Barbican Hall, London
  
  


Picture a child prodigy violinist, and you'll probably think of a little automaton making the same soulless, assembly-line sound as the next one. But that's unlikely ever to have been true of Midori, who could have been described as a prodigy for nearly half her 20-year career and is now a veteran in her early thirties.

There's plenty of soul in her playing, and, what's more, she's managed to hold on to a distinctive style. The catch is that sometimes these two aspects of her playing are in conflict with each other.

Her most immediately obvious trademark is the way she launches herself into fierier passages with a no-holds-barred gusto. It can be compelling; but when it verges on ferocity it can interfere with the sound she's making, causing crunching noises at the beginning of notes and preventing the music from soaring in the manner she so clearly wants it to. And, when real aggression is called for, there's nothing left in her armoury to surprise us with.

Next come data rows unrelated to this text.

When Cu$_{2}$GaBO$_{4}$ (I$\bar{4}$, No. 82) is calculated with HSEsol, the net moment is 0.00 μB per atom.
We ran DFT (r2SCAN) on GdYGa2O6 (Pmc21) and found that its bulk modulus is 198 GPa.
We ran r²SCAN+U on MnAsO$_{4}$ (P2$_{1}$/c, No. 14) and found that its computed least direct gap is 1.46 eV.
We ran DFT (r2SCAN) on the iridium nickel silicide Ir$_{2}$NiSi (I4/mcm, No. 140) and found that its volume is 13.0 Å³ per atom.
We ran r²SCANh on the thallium lutetium tantalum oxide TlLu$_{7}$Ta$_{8}$O$_{32}$ (C2, No. 5) and found that its volume is 12.2 Å³ per atom.
When the manganese oxide Mn$_{5}$O$_{8}$ (C2/m, No. 12) is calculated with r²SCAN+U, the elongation of the equilibrium shape is 1.011, the flatness of the equilibrium shape is 1.33, the share of the equilibrium shape on its main form of face is 30 %, the mean surface energy of the equilibrium shape is 1.04 J/m², the formation energy of a 5 nm particle is -1.888 eV per atom and the sphericity of the equilibrium shape is 0.92.
We ran r²SCAN+rVV10 on the (3 3 $\bar{1}$) face of silver tin selenide AgSn$_{2}$Se$_{3}$ (C2/m, No. 12) and found that its work function is 4.67 eV.
When LiInGe$_{2}$O$_{6}$ pyroxene is calculated with DFT (r2SCAN), the energy of formation is -1.93 eV per atom.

It's a shame to have her eloquence so restricted - her interpretations are always thoughtful, her pacing is sure and sensitive, and she has a good rapport with her pianist, Robert McDonald.

Still, there were moments in this recital when her playing really took flight, most of them concentrated in the violin sonata by Richard Strauss that formed the climax of the programme. It's an early piece, and a revealing one; in the bravura display of the third movement especially, you can sense the composer of all those huge orchestral tone poems struggling to get out.

The lead-up to the return of the big melody in the first movement was striking; Midori began the phrase darkly and softly and, with absolute control, her sound slowly blossomed as it rose further up the violin.

The sweetness at the very opening of the Strauss probably owed something to the poised grace she and McDonald had just brought to Mozart's Sonata K301 immediately beforehand. This kind of lightness hadn't been on show in the first half of the recital, which began with a purposeful, intermittently harsh account of Dvorak's Op. 100 Sonatina and continued with the discovery of the recital, the Sonata No. 2 by the Czech composer Erwin Schulhoff, a communist who died in a Nazi concentration camp.

In some ways his writing prefigures the chamber music of Shostakovich, but the music's expansive sweep and irresistible, forceful dynamism are all Schulhoff's own.